The Haewene Brim FPSO will need repairs to a pair of mooring connections before it can restart operations. Bluewater Energy Service’s Haewene Brim FPSO, which is under contract to serve Shell’s Pierce field redevelopment in the North Sea, has been taken offline due to issues with the mooring system. Production has been shut in since late August. Bluewater operates the FPSO via its UK subsidiary Pierce Production Company Ltd. Inspectors visited the vessel in both August and September and found the operator could not show it had acceptable systems in place to maintain the integrity of the vessel’s mooring systems.

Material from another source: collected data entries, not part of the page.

Computed values

Crystal & Symmetry & System & Theory & Remark & Ionization potential [eV] & measured \\
\hline
rocksalt silver chloride(110) & - & d$_{slab}$ = 15.4 Å & r²SCAN+rVV10 & - & 5.70 & AgCl (Fm-3m): ionisation energy 6 eV (photoemission threshold) \\
hafnium titanate (HfTiO$_{4}$) & P-42$_{1}$m, tetragonal & (100) slab, d$_{slab}$ = 9.4 Å & LDA & - & 7.89 & - \\
Ga4AlP2As3 & R3m & (11-20) surface, 7.8 Å film & PBE & - & 5.08 & - \\
Ge3Si3P4As2 & Cm & sheet, 1 layer & LDA & doubtful & 5.67 & - \\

“Bluewater closed in production on the Haewene Brim FPSO after we discovered the connection of two mooring lines to the mooring buoy were impaired,” Jesse van de Korput, vice president, floating production, told JPT in an email. “UK HSE (Health and Safety Executive) was informed of the situation.” The agency followed up with an Improvement Notice that outlined a series of failures around inspections and integrity management of the vessel’s mooring lines and warned of “a serious risk of (the) FPSO losing position.” “Remedial measures have been taken, and a diving campaign is underway to repair subject connections,” added van de Korput.

The company has until 29 March 2024 to address the issues. Shell UK completed the restart of operations at the Pierce field in the UK Central North Sea in April 2023, following a significant upgrade to allow gas to be produced after years of the field producing only oil. Substantial modifications were made to the Haewene Brim FPSO itself and a new subsea gas export line was also installed, connecting to the SEGAL pipeline system, which brings gas ashore at St Fergus, north of Aberdeen.

“The completion of this major project is testament to Shell’s longstanding commitment to the UK North Sea,” Shell Upstream Director Zoe Yujnovich said at the time of the restart. “We took this investment decision in 2019, and it is now increasing locally produced gas right at the time when this additional supply is critically important for the UK’s energy security. It’s a source of huge satisfaction when projects like Pierce come to fruition.”

The FPSO stopped producing in October 2021 and spent 6 months in dry dock where it was converted into a vessel that could also produce gas, which had previously been reinjected into the reservoir. Peak production is expected to reach 30,000 BOE/D, which is more than twice the production prior to the redevelopment, with more gas being produced than oil. Shell operates the Pierce field with a 92.52% working interest. Partner Ithaca Energy (UK) Ltd. holds the remaining 7.48% stake.

The field was originally discovered in 1975 and initially came online in 1999. It lies around 265 km east of Aberdeen in water depths of around 85 m. The redevelopment of the field is part of Shell UK’s broader intent to invest up to $30 billion in the UK energy system in the next decade, subject to board approval and a stable investment climate, 75% of which will be focused on the development of low- and zero-carbon products and services.